Tajikistan Extradites Ossetian Wife Of Islamic State Recruiter To Russia

Madina Bandarenko

Tajikistan has extradited Madina Bandarenko, the Ossetian wife of a notorious recruiter for the Islamic State extremist group in Tajikistan, to Russia along with her four children.

Bandarenko is accused by Russia of cooperating with and belonging to the Islamic State group and is being held in a prison in Russia's North Ossetia region, according to her mother, Oksana Jeylieva.

Bandarenko is the wife of Parviz Saidrahmonov (aka Abu Dovud), who was sentenced to 21 years in prison in November on terrorism charges in Dushanbe.

Saidrahmonov, who was extradited to Tajikistan from Turkey, was accused of recruiting more than 200 people to fight in Syria and Iraq and was alleged to be behind multiple terrorist activities in Tajikistan, Russia, and Sweden.
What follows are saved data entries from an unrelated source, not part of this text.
O 0.145 0.736 17.164
O 4.361 7.954 17.242
O 9.529 8.048 17.529
O 10.464 3.586 17.555
O 4.491 5.391 17.715
Hf 5.836 4.067 18.358
Hf 5.33 0.92 18.532
O 8.143 4.254 18.746
O 6.949 2.058 18.773
O 1.679 2.182 18.761
O 1.472 9.411 18.812
O 6.328 9.494 18.944
Nb 0.391 0.598 18.951
O 0.299 5.801 19.042
O 6.524 6.074 18.955
Hf 5.37 7.687 19.07
Hf 0.087 7.808 19.245
O 4.487 2.829 19.403
Nb 0.183 3.991 19.477
O 9.51 9.881 19.624
O 9.752 2.049 19.711
O 3.896 0.392 19.902
O 3.88 7.846 20.197
O 8.95 7.499 20.305
Hf 2.871 2.228 20.391
Hf 7.935 2.542 20.442
Hf 7.898 5.767 20.431
Hf 2.648 9.304 20.508
Hf 7.756 9.345 20.464
O 1.591 3.867 20.744
O 1.481 0.644 20.87
O 6.641 4.114 20.876
O 9.357 4.286 20.85
O 6.57 7.681 20.907
O 1.216 7.905 20.921
O 7.015 0.688 20.951
O 2.627 2.392 22.556
O 7.88 2.393 22.574
O 2.623 5.891 22.556
O 7.875 5.896 22.573
O 2.628 9.405 22.557
O 7.884 9.402 22.575
O 0.098 2.392 22.761
O 5.354 2.395 22.766
O 0.095 5.891 22.757
O 5.349 5.896 22.76
O 0.1 9.394 22.762
O 5.355 9.397 22.765
Hf 1.215 0.644 23.043
Hf 1.211 4.142 23.04
Hf 1.21 7.643 23.039
Hf 6.469 0.646 23.06
Hf 6.465 4.145 23.056
Hf 6.464 7.645 23.057
Hf 3.874 2.394 24.147
Hf 3.873 5.894 24.144
Hf 3.877 9.397 24.145
Hf 9.132 2.39 24.157
Hf 9.129 5.89 24.156
Hf 9.134 9.393 24.157
O 2.584 0.649 24.518
O 7.838 0.645 24.536
O 2.58 4.146 24.513
O 7.834 4.144 24.53
O 2.581 7.646 24.508
O 7.834 7.645 24.53
O 5.024 0.644 24.579
O 10.281 0.641 24.577
O 5.02 4.147 24.574
O 10.277 4.141 24.575
O 5.019 7.645 24.576
O 10.277 7.639 24.572

A slab (Hf24Nb6O115Si24Ti2), relaxed in r2SCAN:
171
Lattice="10.5 0 0 0 10.5 0 0 0 30" pbc="T T F"
O 3.032 5.545 5.493
O 1.016 7.548 5.528
O 3.666 2.724 5.57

He was sentenced on charges of organizing a terrorist group, extremism, and recruiting mercenaries to fight in a foreign country. Saidrahmonov was a migrant worker in Russia when he left in 2014 for Iraq, where he joined the ranks of the Islamic State group.
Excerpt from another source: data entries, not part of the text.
O 2.019 4.334 7.161
O 6.846 4.327 7.155
O 2.018 7.636 7.155
O 6.853 7.631 7.158
O 2.019 10.307 7.17
O 6.847 10.301 7.165
O 4.454 8.954 7.256
O 9.287 8.962 7.256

Swedish investigators say Saidrahmonov was an accomplice of Rakhmat Akilov, an Uzbek man who drove a hijacked truck down a busy pedestrian street in Stockholm on April 7, 2017, killing five people and injuring 10 others.
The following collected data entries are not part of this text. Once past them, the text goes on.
O 12.897 6.533 2.629
O 9.307 12.837 2.683
O 1.757 4.695 2.812
Ga 3.478 9.074 2.776
Ga 2.652 3.13 2.861
Ga 8.394 11.119 2.934
In 5.504 2.411 3.104
O 12.739 9.126 3.079
O 11.217 4.143 3.163
Ga 9.38 4.395 3.328
Zn 3.406 5.812 3.335
O 2.588 7.584 3.308
Zn 2.734 0.017 3.549
O 11.804 1.424 3.487
O 1.723 1.669 3.454
O 8.773 2.615 3.731
O 5.438 6.238 3.741
O 9.493 10.002 3.847
O 1.383 11.531 3.857
Ga 0.825 7.756 3.961
O 6.914 11.06 4.018
Ga 10.56 0.213 4.122
O 4.072 3.544 4.104
In 8.885 7.968 4.098
Zn 12.748 4.949 4.15
O 4.184 10.076 4.153
Zn 5.799 12.544 4.262
O 8.755 5.707 4.518
Ga 0.323 1.732 4.636
O 11.523 11.634 4.575
O 6.177 1.479 4.995
Zn 5.988 9.599 4.951
O 3.97 12.765 5.058
O 12.893 6.584 5.183
O 0.338 3.396 5.347
O 7.175 8.09 5.261
Ga 5.977 6.663 5.428
O 1.664 8.703 5.415
Ga 0.386 11.479 5.417
O 2.864 5.73 5.462
Ga 10.667 10.171 5.457
O 10.416 8.323 5.586
Ga 3.517 11.002 5.63
O 9.722 0.627 5.686
In 8.083 1.921 5.688
Ga 3.985 4.321 5.818
O 0.47 0.407 5.94
Ga 2.93 7.48 6
O 4.731 7.868 6.124
O 5.617 5.029 6.301
Ga 8.865 5.385 6.315
Ga 11.611 7.162 6.312
Zn 4.525 1.415 6.378
O 12.448 10.167 6.452
O 8.228 3.698 6.638
O 1.974 11.079 6.572
O 3.058 2.981 6.659
O 4.993 10.522 6.732
O 10.573 5.705 6.78
O 9.606 10.91 6.842
Ga 1.294 3.498 6.94
Ga 1.138 9.442 7.229
Ga 9.977 12.667 7.389
O 7.626 6.095 7.527
O 5.758 2.573 7.589
Ga 6.668 4.22 7.749
O 2.307 7.957 7.714
Ga 0.435 0.439 7.799
O 0.356 4.832 7.772
Zn 5.303 8.74 7.788
O 8.606 1.041 7.968
O 12.388 7.639 7.959
O 4.494 0.321 8.087
O 0.756 2.208 8.182
Zn 11.361 4.766 8.218
O 11.601 0.041 8.25
Ga 5.177 11.566 8.282
O 10.937 2.958 8.639
In 1.259 6.421 8.635
In 8.726 10.073 8.583
O 7.005 11.54 8.606
O 7.012 8.833 8.837
O 9.52 8.108 8.858
Ga 9.234 2.461 9.03
O 2.907 5.158 9.012
Ga 7.887 7.186 8.97
Ga 5.099 1.789 9.105
O 1.415 9.86 9.129
O 8.03 3.776 9.224
O 4.565 7.66 9.186
O 1.481 12.704 9.158
Ga 11.185 7.512 9.343
O 9.479 11.881 9.342
O 5.674 4.649 9.365
Ga 7.871 12.897 9.521
Ga 12.482 2.626 9.573
O 4.652 10.44 9.644
Ga 4.413 5.924 9.678
O 10.947 5.758 9.851
In 3.053 8.826 10.036
O 6.587 1.256 10.149
O 3.712 2.216 10.245
Ga 1.087 11.257 10.218
Zn 2.392 3.842 10.299
In 11.029 12.745 10.441
Zn 2.283 0.886 10.52
O 7.374 6.339 10.548
O 1.478 7.294 10.483
Zn 6.346 10.057 10.541
O 9.386 1.38 10.589
O 0.511 3.737 10.69
Ga 7.065 4.374 10.663
O 12.489 1.249 10.809
O 11.629 8.226 10.962
O 12.318 11.141 10.974
O 8.902 9.771 11.149
O 7.346 11.954 11.365
O 4.566 6.514 11.512
O 2.099 11.825 11.723
In 10.552 5.279 11.85
Ga 6.292 7.094 11.841
Ga 10.023 8.533 11.85
Ga 6.715 0.736 11.948
O 11.097 3.283 11.903
Ga 0.388 7.347 11.921
O 8.577 4.078 12.015
O 6.054 3.671 12.098
O 2.982 4.302 12.088
O 6.402 8.887 12.138
Ga 9.482 2.389 12.223
Ga 0.063 2.652 12.248
O 1.89 1.769 12.251
Ga 8.679 11.138 12.391
In 4.094 2.663 12.489
O 9.352 6.957 12.494
In 3.362 10.147 12.509
O 10.335 11.999 12.509
O 5.011 0.761 12.556
Ga 11.993 10.544 12.675
Ga 3.417 5.88 12.841

A periodic cell (Ga48HIn12O102Zn12, charge -1), relaxed in HSE06:
175
Lattice="12.9088 0 0 0 12.9088 0 0 0 12.9088" pbc="T T T"
O 12.075 6.34 0.03
O 8.117 1.258 0.122
O 1.726 6.53 0.225
In 1.341 0.117 0.457
O 6.769 6.128 0.491
H 1.207 9.102 0.546
O 10.745 9.389 0.454
Ga 7.28 4.247 0.551
O 5.075 10.954 0.569
O 12.5 1.283 0.786
O 0.07 3.73 0.948
Zn 10.903 0.212 1.025
Ga 6.353 9.56 0.997
O 12.815 11.517 1.121
O 10.1 2.149 1.23
O 7.885 10.711 1.163
Ga 4.737 12.66 1.17
Ga 0.705 5.424 1.325
Ga 8.572 6.804 1.286
O 4.284 5.789 1.496
O 2.312 9.879 1.551
O 3.911 2.549 1.67
O 8.677 4.973 1.715
In 11.66 7.886 1.661
O 4.903 8.57 1.726
O 2.972 12.64 1.651
O 6.997 2.935 1.827
Ga 8.448 1.72 2.042
Ga 11.747 2.744 2.001
Ga 5.716 6.884 2.042
O 7.345 8.038 2.053
Ga 0.788 10.542 2.44
O 5.821 0.406 2.467
O 9.915 7.279 2.476
O 12.898 6.524 2.619
O 9.297 12.839 2.702
O 1.77 4.686 2.799
Ga 3.478 9.084 2.777
Ga 2.666 3.127 2.87
Ga 8.393 11.117 2.945
O 12.743 9.116 3.043
In 5.508 2.409 3.091
O 11.221 4.137 3.157
Ga 9.391 4.404 3.326
Zn 3.397 5.831 3.315
O 2.574 7.599 3.284
Zn 2.719 0.011 3.545
O 11.805 1.423 3.496
O 1.734 1.679 3.478
O 8.794 2.624 3.722
O 5.434 6.238 3.726
O 1.358 11.535 3.839
Ga 0.818 7.759 3.948
O 9.48 9.998 3.866
O 6.921 11.073 4.032
Ga 10.556 0.218 4.129
O 4.087 3.52 4.108
In 8.902 7.963 4.122
Zn 12.739 4.948 4.159
O 4.181 10.076 4.158
Zn 5.805 12.559 4.264
O 8.781 5.702 4.529
Ga 0.324 1.732 4.642
O 11.509 11.637 4.591
O 6.196 1.491 4.986
Zn 5.997 9.606 4.95
O 3.972 12.768 5.053
O 12.869 6.598 5.166
O 7.168 8.075 5.235
O 0.329 3.392 5.355
O 2.882 5.743 5.428
Ga 5.957 6.666 5.41
O 1.662 8.705 5.388
Ga 0.385 11.477 5.409
Ga 10.662 10.175 5.47
O 10.418 8.328 5.601
Ga 3.535 11.012 5.633
O 9.709 0.636 5.688
In 8.095 1.942 5.652
Ga 3.984 4.329 5.804
O 0.46 0.401 5.942
Ga 2.924 7.485 5.978
O 4.725 7.87 6.121
O 5.612 5.04 6.296
Ga 8.867 5.371 6.324
Ga 11.606 7.156 6.323
Zn 4.526 1.423 6.382
O 12.458 10.168 6.449
O 1.98 11.073 6.546
O 8.211 3.691 6.634
O 3.042 3.008 6.652
O 5 10.526 6.736
O 10.571 5.699 6.788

Akilov, a rejected asylum seeker in Sweden before the attack, was sentenced to life in prison in June 2018.

Saidrahmonov was later captured by Syrian authorities and in mid-2020 disappeared from a prison in the Syrian town of Afrin when Tajikistan was working on his extradition to Dushanbe.

Tajik authorities, who took Saidrahmonov into custody in September, consider him to be "one of the most dangerous recruiters of the Islamic State."

Dushanbe estimates that about 2,000 Tajik citizens joined Islamic State in Iraq and Syria in 2013-15. Hundreds of them were killed in clashes in the Middle East. Some of those who returned to Tajikistan were either sentenced to lengthy prison terms or received amnesty.